The Camel Land Rover Ninety, a special edition in Sandglow

In 1984, the year the Land Rover Ninety was introduced, the Dutch Land Rover distributor offered a Sandglow coloured Camel edition in limited numbers.

Pictured in the early ninities: apart from the aftermarket wheels and bullbar, this Camel Ninety still looked pretty original.

Following the succes of the 1983 Camel Land Rover One Ten, Land Rover Netherlands ordered a batch of Ninety models in Sandglow, a 70’s Leyland colour made famous by the Camel Trophy. As the limited edition Camel One Ten that preceded it, it was specced with a myriad of options that made the 90 look like the participating vehicles in the Camel Trophy. In 1984 it was already decided that the 1985 Camel Trophy in Borneo would use 90 models instead of 110 Land Rovers.

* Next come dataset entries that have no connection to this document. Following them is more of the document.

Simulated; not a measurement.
{"fragment": "CH2C(C)CH", "formula": "C4H3", "face": "Mo(111)", "about": "Part of a network of reactions for the thermal atomic layer deposition of Mo on itself. The slab was cut from the crystal at rev-vdW-DF2's lattice (a = 3.149 Å), and is 9.7 Å thick, with its lowest 50% of atoms held. In rev-vdW-DF2 its surface energy is 8% above that of the lowest face that was tried, (110). In rev-vdW-DF2's tests of this slab with Cl, CO and an adatom, a finer k-mesh than the energies' moved an energy of adsorption by up to 0.03 eV (1.5%), a wider cell (where the site was the same) by 0.010 eV (0.6%), and more held layers by 0.06 eV (3.7%), where the percentages are of those energies' mean size.", "method": "Plane-wave PAW DFT. rev-vdW-DF2 made the structures and vibrations, from starts that learned potentials proposed, and r²SCAN+rVV10, optB88-vdW and RPBE are single points on those structures. optB88-vdW is close kin to rev-vdW-DF2, so their agreement shows little, and RPBE has no dispersion, so it binds large fragments too weakly. A star marks what is adsorbed. Each fragment is alone in its cell on a clean face, where a film that grows is crowded and rough. Energies are electronic, with no zero-point energy unless they say so. The slab is Mo84, with its lowest 42 atoms held, in a cell of 1.20 nm² by 25 Å, with a dipole correction. Its k-mesh is 2×2 shifted for structures and 3×3 shifted for energies, which are extrapolated from a Gaussian smearing of 0.2 eV. Each energy had a search for lower electronic states. rev-vdW-DF2's also tested for a magnet, and the other methods have spin only where it found one. Free molecules and solids were relaxed in rev-vdW-DF2 too, in cells and meshes of their own, and each method has one cutoff for them and the slab. Atoms count as bonded within 1.22 times the sum of their covalent radii plus 0.1 Å, and hollows of different stacking aren't told apart.", "search": "The learned potential PET-MAD relaxed 112 starts, which were made by docking it at random sites. It then tried 64 changes to the lowest. Another learned potential relaxed 144 more starts. DFT relaxed 2 of the proposed structures.", "known_errors": ["Against 9 binding energies of H, O and small molecules on Ru, Rh and Ir, derived from measurements, the mean absolute error was 0.33 eV (29% of the mean size) in rev-vdW-DF2, 0.49 (43%) in r²SCAN+rVV10, 0.33 (29%) in optB88-vdW and 0.29 (25%) in RPBE. In rev-vdW-DF2, all of them were too strong. RPBE's error is mostly that of NH₃ and two alkanes, which it binds too weakly or not at all. In rev-vdW-DF2, 7 differences between them of over 0.2 eV (0.61 on average) were 25% off, and 100% had the right sign. So rev-vdW-DF2 missed our pass mark (0.2 eV and 25%, with differences under 50% off and 85% right in sign). Trends between faces are barely tested. No measured case had a halogen, a precursor or a large ligand, or was on Mo or a compound.", "A random 75 early fragments were searched again, about three times as hard and from another seed. In rev-vdW-DF2 that found a state over 0.1 eV lower (3% of a mean formation energy) in 6 of them, by at most 0.8 eV. The larger ones among them had had about 50 to 65 starts on PET-MAD, where later ones have 112."], "first_starts_that_became_something_else_on_PET-MAD": {"cyclo[C(C)CH2CH]*": 2, "CH2CCHC*": 2, "CHCH2CC*": 2, "cyclo[C(CH2)CCH]*": 1, "others": 3}, "formation_energy_eV": {"reaction": "4 CH4(g) → CH2C(C)CH* + 6.5 H2(g)", "rev-vdW-DF2": 3.02, "r²SCAN+rVV10": 3.37, "optB88-vdW": 3.18, "RPBE": 4.53, "range": "1.51 eV, 43% of their mean size (0.35 eV without RPBE)", "signs": "agree"}, "in_rev-vdW-DF2": {"bonded": "C to 4 Mo; C to 1 Mo; C to 3 Mo; C to 2 Mo", "bonds_to_the_slab_Å": {"C1–Mo(s)": [2.12, 2.18, 2.21, 2.28], "C2–Mo(s)": [2.36], "C3–Mo(s)": [2.18, 2.36, 2.42], "C5–Mo(s)": [2.34, 2.65]}, "own_bonds_Å": {"C1–C2": 1.46, "C2–C3": 1.46, "C3–H4": 1.1, "C2–C5": 1.45, "C5–H6": 1.1, "C5–H7": 1.11}, "bader_charge_e": -1.94, "bader_charges_e": {"C1": -0.95, "C2": -0.07, "C3": -0.63, "H4": 0.02, "C5": -0.33, "H6": 0.04, "H7": -0.01}, "work_function_eV": {"clean": 4.27, "with_it": 4.07}, "d_band_centre_of_the_bonded_atoms_when_clean_eV": -0.17, "largest_move_of_a_slab_atom_Å": 0.2, "wavenumbers_cm-1": "182 248 273 293 377 396 494 505 532 577 678 798 881 944 1027 1197 1235 1382 2869 2961 2989", "poses_and_their_eV_above_it_on_the_structures_mesh": [["C to 4 Mo; C to 1 Mo; C to 3 Mo; C to 2 Mo", 0.0], ["C to 4 Mo; C to 1 Mo (×2); C to 2 Mo", 0.19]], "structure_Å": "C1 0.00 0.00 0.43; C2 1.17 -0.39 1.21; C3 1.45 -1.82 1.24; H4 1.81 -2.25 2.19; C5 2.14 0.58 1.69; H6 2.83 0.28 2.49; H7 1.82 1.63 1.83; Mo(s) 0.88 -0.26 -1.54; Mo(s) -1.79 0.22 -0.67; Mo(s) -0.68 -2.15 0.11; Mo(s) -0.03 2.17 0.00; Mo(s) 3.21 -0.75 0.09; Mo(s) 1.73 -2.80 -0.69; Mo(s) 2.61 1.72 -0.65"}, "run_times": ["a search for a fragment's poses with the learned potential PET-MAD (91 atoms): 612 s on 16 vCPUs (Intel Xeon).", "relaxations with a learned potential, and not DFT (91 atoms): 22 s on one shared H100.", "rev-vdW-DF2 relaxation of a slab, 3 runs (84 to 91 atoms): 71 to 349 s each on 16 vCPUs (AMD EPYC, Intel Xeon).", "rev-vdW-DF2 single point on a slab, with a search for lower electronic states, 3 runs (84 to 91 atoms): 55 to 929 s each on 16 vCPUs (AMD EPYC, Intel Xeon).", "r²SCAN+rVV10 single point on a slab, with a search for lower electronic states, 2 runs (84 to 91 atoms): 183 to 212 s each on 16 vCPUs (AMD EPYC).", "optB88-vdW single point on a slab, with a search for lower electronic states, 2 runs (84 to 91 atoms): 81 to 100 s each on 16 vCPUs (AMD EPYC, Intel Xeon).", "RPBE single point on a slab, with a search for lower electronic states, 2 runs (84 to 91 atoms): 168 to 227 s each on 16 vCPUs (Intel Xeon).", "rev-vdW-DF2 force constants of an adsorbate by finite differences in the DFT code, 2 runs (91 atoms): 433 to 516 s each on 16 vCPUs (AMD EPYC)."]}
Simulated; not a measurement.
{"formula": "TlPb2PuCl8", "space_group": "Pmmm", "property": "magnetic ground state among collinear orders", "method": {"name": "r²SCAN+rVV10", "program": "dft", "known_error": "On compounds of Ce, Yb and the actinides in our tests, it told rightly whether a magnet has a net moment or is an antiferromagnet in 29 of 41, and gave moments to 30 of 43 that have no magnetic order."}, "notes": ["The moments are spins alone, and a site's is that within a sphere whose radius is about 0.4 of its atom's shortest bond.", "The values with spin–orbit coupling rest on a further run, with no atom moved and the spins started along c. All the others leave it out. A small change in an actinide's spin doesn't show that the coupling matters little.", "A partly filled 5f shell has several states in r²SCAN, and a calculation can end in one that is up to 0.1 eV per atom above the lowest, with another gap and another ranking of the magnetic orders.", "The moments on plutonium are the spins alone, without the orbital moment, which opposes the spin and is usually as large or larger. The real moments on plutonium, and their order, may be quite different, or they may vanish. With five 5f electrons plutonium's real moment is about 1 μB at most, and with six it is zero, so a larger spin here doesn't mean a larger real moment.", "r²SCAN puts the filled 5f levels of plutonium too high and the empty ones too low, so the real gap may be much wider than r²SCAN's, as it was by 1.5 to 2 eV in our tests of three dioxides."], "caution": "Some of these results are doubtful; see the notes after them.", "structure": {"cell": {"a": 4.977, "b": 7.041, "c": 9.696}, "sites": [["Tl", "1a", 0, 0, 0], ["Pb", "2t", 0.5, 0.5, 0.2404], ["Pu", "1c", 0, 0, 0.5], ["Cl", "2o", 0.5, 0.2668, 0], ["Cl", "2p", 0.5, 0.2248, 0.5], ["Cl", "4u", 0, 0.2532, 0.2759]], "relaxed_in": "r²SCAN+rVV10", "starting_structure": "a calculated one from the Alexandria database"}, "values": {"magnetic_order": "ferromagnetic", "kind_of_order_is_decided_in_this_method": false, "net_moment_μB_per_formula_unit": 5.0, "magnetisation_T": 0.17, "site_moments_μB": {"Pu": 4.78}, "with_spin_orbit": {"sizes_of_spin_moments_μB": {"Pu": 4.61}, "net_spin_moment_μB_per_formula_unit": 4.85}, "without_it_on_the_same_k_points": {"sizes_of_spin_moments_μB": {"Pu": 4.78}, "net_spin_moment_μB_per_formula_unit": 5.0}, "list_of_orders": [{"order": "parallel spins", "energy_meV_per_magnetic_atom": 0}, {"order": "spins opposed in none of the Pu–Pu pairs at 4.98 Å, none at 7.04 Å and all at 9.70 Å", "energy_meV_per_magnetic_atom": 0.0}, {"order": "spins opposed in none of the Pu–Pu pairs at 4.98 Å, all at 7.04 Å and none at 9.70 Å", "energy_meV_per_magnetic_atom": 0.0}, {"order": "spins opposed in none of the Pu–Pu pairs at 4.98 Å, all at 7.04 Å and all at 9.70 Å", "energy_meV_per_magnetic_atom": 0.1}, {"order": "spins opposed in all of the Pu–Pu pairs at 4.98 Å, all at 7.04 Å and none at 9.70 Å", "energy_meV_per_magnetic_atom": 0.3}]}, "ground_state": {"method": "r²SCAN+rVV10", "program": "dft", "energy_above_hull_meV_per_atom": 53}, "notes_on_the_results": {"notes": ["By their coarse meshes of k-points, the list's energies can be several meV off.", "The lowest orders that were compared lie within 1 meV per magnetic atom of each other, so in this method the crystal would order only below about 10 K, if at all, unless other pairs of spins couple more strongly.", "The crystal's relaxation moved far from the starting structure.", "The crystal's relaxation began in space group P2/m with 12 atoms in the primitive cell, and ended within 0.03 Å of the higher symmetry of space group Pmmm.", "The magnetic order is undecided, since the lowest states are too close to rank with confidence. One of them has opposed spins and no net moment, and the values are for another.", "This is the lowest state found from 12 collinear starts. The list's distances and energies, per Pu, are from rougher runs with fewer k-points, on the structure relaxed from parallel spins. With the two compared states relaxed and with the full k-points, the best other state lies within 0.1 meV per Pu of it. In the rougher runs, an opposed order at +0.3 meV per Pu has a gap in r²SCAN+rVV10 that is 0.13 eV wider than parallel spins'. The list leaves out further states, from +0.3 up."]}}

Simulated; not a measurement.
{"formula": "SnSb2Te4", "space_group": "R-3m", "property": "phonon spectrum", "method": {"name": "harmonic phonons by finite displacements in r²SCAN+rVV10", "program": "The DFT code for the forces and phonopy 4.13 for the interpolation, with our own scripts for the force constants and sums", "known_error": "In our tests of r²SCAN on insulators without moments, the highest optical frequency at Γ, without any longitudinal shift, was typically 1.3% from the measured one (91 crystals) and the entropy at 298 K 1.2% (62), with nine in ten within about 6 and 4%, but one soft polar mode was 30% too low."}, "notes": ["The force constants are from frozen waves at 8 distinct wavevectors, on a superlattice that is at least 17 Å across.", "The LO–TO splitting is from Born charges and ε∞ found by perturbation theory with r²SCAN.", "The sums over the modes are given whether or not the crystal survives to each temperature, and leave out anharmonicity and thermal expansion.", "An instability between the calculated wavevectors could be missed, as could a weak one to a uniform strain.", "The Debye temperature is that of a Debye spectrum with the same mean frequency, and can lie far from the usual one, which rests on the sound waves.", "The dispersion's lines are in the reciprocal axes of the conventional cell, and run from Γ up to the wave that doubles the primitive cell. A point with * is interpolated, which is least sure for the lowest branches, and can make a real mode imaginary. At ζ = 0 the longitudinal modes have their shift for that direction.", "Wavevectors q are in the reciprocal axes of the conventional cell.", "The values leave out spin–orbit coupling.", "The remaining notes are on the crystal's structure and ground state.", "Without spin–orbit coupling, a narrow gap in r²SCAN+rVV10 of a compound of Sb, Te, Hg or Tl can be too wide as well as too narrow.", "With spin–orbit coupling a gap in r²SCAN+rVV10 is usually too narrow, so it needn't be nearer the real one than the gap without."], "values": {"has_imaginary_modes": false, "highest_frequency_cm-1": 166, "optical_frequencies_at_gamma_cm-1": [34, 34, 45, 45, 51, 61, 61, 83, 99, 99, 106, 106, 108, 108, 113, 118, 159, 166], "frequencies_at_zone_boundary_cm-1": {"q = (0, 0, 3/2)": [14, 14, 21, 30, 30, 43, 62, 62, 69, 69, 87, 94, 94, 102, 102, 111, 111, 113, 139, 162, 166], "q = (1/2, 0, 1/2)": [32, 42, 54, 56, 62, 66, 70, 71, 71, 81, 84, 88, 93, 100, 101, 102, 105, 109, 110, 145, 146], "q = (0, 1/2, 1)": [33, 44, 51, 53, 62, 67, 70, 74, 77, 77, 78, 84, 96, 102, 102, 104, 106, 109, 110, 144, 147]}, "dispersion_cm-1": {"(ζ, 0, 0)": {"ζ = 0": [0, 0, 0, 34, 34, 45, 51, 61, 61, 83, 99, 99, 106, 106, 107, 108, 113, 118, 135, 159, 166], "ζ = 3/8*": [41, 41, 49, 52, 60, 63, 64, 68, 72, 75, 85, 89, 90, 99, 101, 104, 107, 111, 118, 144, 148], "ζ = 3/4": [32, 32, 42, 44, 55, 58, 61, 70, 72, 79, 80, 87, 88, 99, 101, 107, 107, 125, 135, 143, 149], "ζ = 9/8*": [23, 25, 32, 35, 43, 46, 61, 69, 76, 81, 88, 90, 95, 101, 102, 108, 112, 122, 142, 156, 157], "ζ = 3/2": [33, 44, 51, 53, 62, 67, 70, 74, 77, 77, 78, 84, 96, 102, 102, 104, 106, 109, 110, 144, 147]}, "(ζ, ζ, 0)": {"ζ = 0": [0, 0, 0, 34, 34, 45, 51, 61, 61, 83, 99, 99, 106, 106, 107, 108, 113, 118, 135, 159, 166], "ζ = 1/6*": [33, 40, 46, 48, 49, 63, 68, 70, 75, 76, 81, 89, 93, 95, 99, 103, 106, 127, 134, 137, 141], "ζ = 1/4": [43, 47, 52, 60, 65, 66, 66, 72, 78, 79, 80, 83, 91, 100, 104, 106, 107, 118, 126, 132, 133], "ζ = 1/3*": [51, 51, 54, 65, 66, 67, 70, 71, 72, 78, 79, 90, 90, 93, 105, 109, 110, 125, 125, 128, 130], "ζ = 1/2": [33, 44, 51, 53, 62, 67, 70, 74, 77, 77, 78, 84, 96, 102, 102, 104, 106, 109, 110, 144, 147]}, "(0, 0, ζ)": {"ζ = 0": [0, 0, 0, 34, 34, 45, 45, 51, 61, 61, 85, 99, 99, 106, 106, 108, 108, 113, 137, 162, 166], "ζ = 3/8*": [6, 6, 7, 33, 33, 48, 48, 50, 61, 61, 85, 99, 99, 105, 105, 109, 109, 113, 138, 162, 166], "ζ = 3/4*": [10, 10, 14, 32, 32, 48, 56, 56, 62, 62, 86, 98, 98, 104, 104, 110, 110, 113, 138, 162, 166], "ζ = 9/8*": [13, 13, 19, 31, 31, 45, 61, 61, 65, 65, 87, 95, 95, 103, 103, 110, 110, 113, 139, 162, 166], "ζ = 3/2": [14, 14, 21, 30, 30, 43, 62, 62, 69, 69, 87, 94, 94, 102, 102, 111, 111, 113, 139, 162, 166]}}, "density_of_states": {"bin_width_cm-1": 10, "percent_of_modes": [0, 0, 1, 5, 9, 7, 11, 13, 10, 9, 15, 4, 3, 5, 5, 1, 0]}, "mean_frequency_cm-1": 85, "mean_frequency_by_element_cm-1": {"Sn": 77, "Sb": 85, "Te": 87}, "debye_temperature_of_the_mean_frequency_K": 163, "widest_gap_cm-1": 0, "zero_point_energy_meV_per_atom": 15.8, "vibrational_free_energy_meV_per_atom": {"50 K": 14, "100 K": 5, "200 K": -29, "298 K": -74, "600 K": -258, "1000 K": -563}, "vibrational_entropy_J_per_K_mol_atoms": {"50 K": 10.3, "100 K": 23.5, "200 K": 39.6, "298 K": 49.3, "600 K": 66.6, "1000 K": 79.3}, "isochoric_heat_capacity_J_per_K_mol_atoms": {"50 K": 15.6, "100 K": 21.8, "200 K": 24.1, "298 K": 24.6, "600 K": 24.8, "1000 K": 24.9}, "isochoric_specific_heat_at_298_K_J_per_g_K": 0.197, "mean_on_site_force_constant_N_per_m": {"Sn": 48, "Sb": 63, "Te": 62}, "rms_displacement_along_one_axis_at_298_K_Å": {"Sn": 0.132, "Sb": 0.13, "Te": 0.111}, "rms_displacement_along_one_axis_at_0_K_Å": {"Sn": 0.047, "Sb": 0.045, "Te": 0.042}, "rms_displacement_by_axis_at_298_K_Å": {"Sn": {"c": 0.145, "perpendicular to c": 0.125}, "Sb": {"c": 0.14, "perpendicular to c": 0.124}, "Te": {"c": 0.113, "perpendicular to c": 0.11}}}, "measured": ["Measured: highest zone-centre phonon 160.9 cm⁻¹ (Raman scattering).", "Measured: highest zone-centre phonon 162.4 cm⁻¹ (rhombohedral septuple-layer, single crystal, 300 K, Raman).", "Measured: standard entropy 357.2 J/(mol K) (298 K, EMF).", "Measured: standard entropy 361.6 J/(mol K) (298 K, EMF measurements)."], "structure": {"cell": {"a": 4.337, "c": 41.917}, "sites": [["Sn", "3a", 0, 0, 0], ["Sb", "6c", 0, 0, 0.4254], ["Te", "6c", 0, 0, 0.1317], ["Te", "6c", 0, 0, 0.2884]], "relaxed_in": "r²SCAN+rVV10", "starting_structure": "a calculated one from the Materials Project"}, "ground_state": {"method": "r²SCAN+rVV10", "program": "dft", "energy_above_hull_meV_per_atom": 1, "magnetic_order": "none"}, "notes_on_the_results": {"notes": ["The optical frequencies at Γ are without the shift of the longitudinal modes, which takes none above the highest.", "The zone's boundary is listed only where a wave doubles the cell. The softest mode there has 43% of its kinetic energy on Te, 38% on Sb and 19% on Sn, and moves the atoms mostly perpendicular to c.", "The spectrum has no gap wider than 6 cm⁻¹."]}, "run_times": {"this_property": ["r²SCAN+rVV10 single point (7 atoms, 512 k-points): 24 s on 4 vCPUs (AMD EPYC).", "r²SCAN+rVV10 single point, 54 runs: from 22 s (7 atoms, 512 k-points) to 2.5 min (28 atoms, 128 k-points) on 16 vCPUs (AMD EPYC), summing to 75 min.", "r²SCAN DFPT permittivity and Born charges with their ground state (7 atoms, 196 k-points, 1,323-point k-mesh for the density and further k-points of its own for the field's response): 3.8 min on 16 vCPUs (AMD EPYC).", "phonopy, phonon spectrum and thermal properties from given force constants (7 atoms): 2 s on 4 vCPUs (AMD EPYC).", "phonopy, phonon density of states from given force constants (7 atoms): 2 s on 4 vCPUs (AMD EPYC).", "phonopy, phonon dispersion from given force constants (7 atoms): 2 s on 4 vCPUs (AMD EPYC).", "Together these used 21 vCPU-hours."]}}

These colour photographs, taken somewhere in the early nineties, show one of the limited edition Camel Land Rover Ninety models that were sold in The Netherlands. The ‘van’ registration BT-11-NP was issued in late 1986, which could mean this was registered two years after it went on sale, or it’s registration was changed to ‘commercial vehicle’ for tax reasons. As of 2021, the Dutch DVLA no longer holds records for BT-11-NP, so it is either scrapped, exported or reregistered.

Apart from the hideous aftermarket wheels, this Camel 90 looks very standard, it is even fitted with a few period Land Rover extras, like the electric Warn drum winch, galvanized roofrack and rear ladder. The front seats are upholstered in ‘County’ spec Brushwood trim:

The Camel Land Rover Ninety featured a County Hardtop interior

The Camel Ninety came standard with an extra bonnet mounted sparewheel (another sparewheel was fitted to the rear door), bushbar with two spotlights, raised air intake, ‘exclusive Camel striping’ and underseal treatment. The Camel 90 shown in the sales leaflet did not have the Camel striping and was fitted with a different raised air intake from the final production model:

The Camel Ninety in the sales brochure lacked striping and had a different raised air intake

Optional extras were a Warn drum winch, roofrack, rear ladder, sand ladders, roofrack mounted spotlights, roofrack mounted jerrycans and bumper mounted tow eyes. Price without optional extras was 42.500 Dutch guilders, or less then 20.000 euro’s.

Both sides featured ‘Camel’ striping, but there was no mention of ‘Camel Trophy’ anywhere on or in the vehicle.